My parents, of course, thought I was out of my mind, since I never grew up around Vietnamese people and could barely speak Vietnamese. Nonetheless, soon after my graduation, I packed up my car and headed to Houston. That day, my mother cried a thunderous storm and begged me to change my mind. I was truly sorry for breaking my parents’ wishes, but in looking back, that day was the start of my becoming a ‘recovering Vietnamese.’
In ‘recovering,’ I have found my core identity, which helps to explain who I am along with providing me a sense of direction as a Vietnamese American. I intend to share my identity with my daughter very early on so that she can know her heritage without having to recover it, as I had to.
In December 2006, my father, Lê Thức Cần, gave each of his four sons an English translation of ‘The Lê Genealogy’ written by my paternal grandfather, Lê Tài Trương, before his death in 1982. It was originally in French with chữ nom characters, a Vietnamese adaptation of Chinese written symbols.
According to the genealogy, our direct descendant is Lê Lai, who played an important role in the ascension of the country’s second major dynasty, the Lê Dynasty. As a commander, he sacrificed himself so that Lê Lợi, the eventual founder of the dynasty and the emperor of Vietnam, could escape Chinese troops in the early 1400s. To honor his deeds, my ancestors devised five terms for the middle name for their male descendants to be used successively for each generation: Sĩ, Tuyển, Kiêm, Tài and Thức. Together, these five terms connote an edict: Choose public servants among those who have leaderhship and competence — to guide our family’s subsequent generations.
(Family surname and the five terms were in written in chu nom by my grandfather. Togethter they constitute an ever endless chain).
During the war, when the fate of Vietnam was uncertain, my father added Việt to the middle name (Sĩ Việt) so that my brothers and I would remember that we were born in Vietnam.
This background has given me a sense of heritage and pride, knowing what I have been doing through the years trying to reconnect and contribute to the Vietnamese people in the U.S. and in Vietnam has been a part of noted tradition in my family tree.
When my daughter was born in 2003, my wife and I gave my father the right to name his first grandchild. Because of her gender, she is not entitled to take a designated middle name. My father, therefore, named her Lê Thu Trang; Thu is my mother’s middle name and Trang is my wife’s middle name.

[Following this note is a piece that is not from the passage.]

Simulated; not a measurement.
{"formula": "Li4GeO4", "space_group": "Cmcm", "property": "point defect", "of": {"defect": "Mg on Li's site", "site": ["Li", "8e", 0.1612, 0, 0]}, "method": {"name": "HSE06 supercell at one k-point, with the atoms held where r²SCAN left them after a search in PBEsol, and corrected for its size", "program": "VASP 6.6.1, with our DFT code for the band gap and the permittivities, and pydefect 0.10.1 for the correction"}, "notes": ["Charges from +1 to −1 were calculated, in a supercell of 72 atoms whose images lie 9.5 Å apart. There, at one mean-value k-point, away from Γ, VASP relaxed twelve defect structures with PBEsol, and then, with r²SCAN, the best at each charge that the defect held. A relaxation stops, often at its first step in the second functional, once it is predicted to gain under 4 meV more in the first or 8 meV in the second, and that gain is counted. One that runs out of steps may have up to 50 meV left. The size correction (after Kumagai and Oba) uses a static permittivity of 6.5 to 7.4 by axis. Of two sites it is on the one that is lowest at a charge of +1, by 0.12 eV in PBEsol. Its other charges were started only there, and on another site its levels may differ.", "This Mg has its usual valence at a charge of +1, so at −1 the last electrons may be trapped on the host's atoms beside it, or lie in its own 3s shell. Only the nearest neighbours are listed, so longer bonds may be left out.", "The remaining notes are on the crystal's structure and ground state.", "The gap in r²SCAN is typically 20 to 30% too narrow, by our tests."], "caution": "Some of these results are doubtful; see the notes after them.", "values": {"host_band_gap_eV": 6.19, "stable_charges": [1, -1], "transition_levels": [{"charges": "+1/-1", "above_valence_band_eV": 5.64, "below_conduction_band_eV": 0.56}]}, "structure": {"cell": {"a": 7.754, "b": 7.307, "c": 6.038}, "sites": [["Li", "8e", 0.1612, 0, 0], ["Li", "8g", 0.1474, 0.2721, 0.25], ["Ge", "4c", 0, 0.6601, 0.25], ["O", "8f", 0, 0.2042, 0.5067], ["O", "8g", 0.1951, 0.5366, 0.25]], "relaxed_in": "r²SCAN", "starting_structure": "a measured one from the Crystallography Open Database"}, "ground_state": {"method": "r²SCAN", "program": "our DFT code", "energy_above_hull_meV_per_atom": 0, "magnetic_order": "none"}, "notes_on_the_results": {"notes": ["VASP then ran HSE06 on two of the defect's structures and on the perfect cell, with the atoms held. Those are the states that were stable in r²SCAN or might become so, and the hybrid hasn't tested any other charge. The valence-band top is the perfect cell's highest level, moved by r²SCAN's step from its k-point to the true top, and the gap of 6.2 eV is HSE06's by our DFT code.", "As the Fermi level rises through the gap, the defect's charge goes from +1 to −1. (+1/−1) lies 5.64 eV above the valence-band top and 0.56 eV below the conduction-band bottom. It takes more than one electron at once (negative U), and there the charge 0 lies 0.39 eV higher by a hydrogen-like estimate.", "Counting from the valence-band top, the study from r²SCAN's energies, in the same gap, has (+1/−1) at 5.58 eV.", "At a charge of +1, it has 4 O at 1.92 to 1.94 Å, where Li had 4 O at 1.90 to 1.95 Å. At a charge of −1, it has 4 O at 1.92 to 2.00 Å, where Li had 4 O at 1.90 to 1.95 Å, and lies 0.3 Å off the site.", "At a charge of −1 the extra electrons spread widely from each of the search's usual starting structures that settled in PBEsol, whose conduction band lies too low. So four distorted starting structures were relaxed again at a k-point where that band lies 0.61 eV higher. The lowest structure that kept those electrons localised was relaxed in r²SCAN at the usual k-point, and kept them there too.", "HSE06 often makes so wide a gap too narrow, by a few tenths of an eV or, in the widest, by over 2 eV, so levels may lie further from one edge or both than is given, and one just inside the true gap may be missed.", "The remaining notes are on the crystal's structure and ground state.", "Learned potentials relaxed some other structures of this formula and put them higher, and DFT didn't calculate them, so one may still be lower."], "on_the_method": {"known_error": "Twenty donors' levels were 0.13 eV from measured ones on average, but the eight deeper than 0.1 eV were 0.3 off and the worst 1.2."}}, "run_times": {"this_property": ["Our DFT code, r²SCAN single point (18 atoms, 60 k-points): 8 s on 4 vCPUs (Intel Xeon 6975P-C).", "Our DFT code, HSE06 single point (18 atoms, 32 k-points): 9 s on 16 vCPUs (AMD EPYC 9R45).", "Our DFT code, r²SCAN single point with band energies (18 atoms, 108 k-points, bands at 4 k-points): 9 s on 4 vCPUs (Intel Xeon 6975P-C).", "Our DFT code, r²SCAN DFPT Γ-point phonons, permittivity and Born charges with their ground state (18 atoms, 60 k-points, further k-points of its own for the field's response): 24 s on 16 vCPUs (AMD EPYC).", "pydefect, finite-size charge corrections, 14 runs: 2 to 3 s each on 4 vCPUs, summing to 32 s.", "Its runs, timed or not, include those on the perfect crystal, and the semilocal search for the defect's structures."]}}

At the time, I thought this choice was very appropriate because it symbolizes the union of two generations of Vietnamese women. My mother represents the image of a dutiful daughter-in-law, virtuous wife and indulgent mother. My wife represents the image of a Vietnamese woman stepping out of traditional roles because of real-life situations, transforming to a successful businesswoman for the betterment of her family and her community.
And now, having learned more about my family genealogy, I told my father that I wanted the five terms to reflect the present, adding Tuyền to my daughter’s name: Lê Tuyển Thu Trang.
I did this in the hope that it will provide my child the knowledge that she, now the family’s 12th generation, is a link in an endless chain started by Lê Lai. And, regardless of her sex, she is now expected to live up to the virtues of her ancestors who had been faithful public servants, including her paternal grandfather and great grandfather.
At the same time, she should also realize that her male ancestors came from an elite class which did not support women’s advancement in education and in the public realm.
Here, she may need to draw on outside sources for inspiration and guidance, like U.S. Sen. Hillary Clinton or Secretary of State Condoleeza Rice, if she so chooses to be active in the public sphere.
She, too, may find more comfort in our culture in which a Vietnamese woman, Trưng Trắc, was once recognized as queen, with a husband who followed her leadership and was alive during her reign.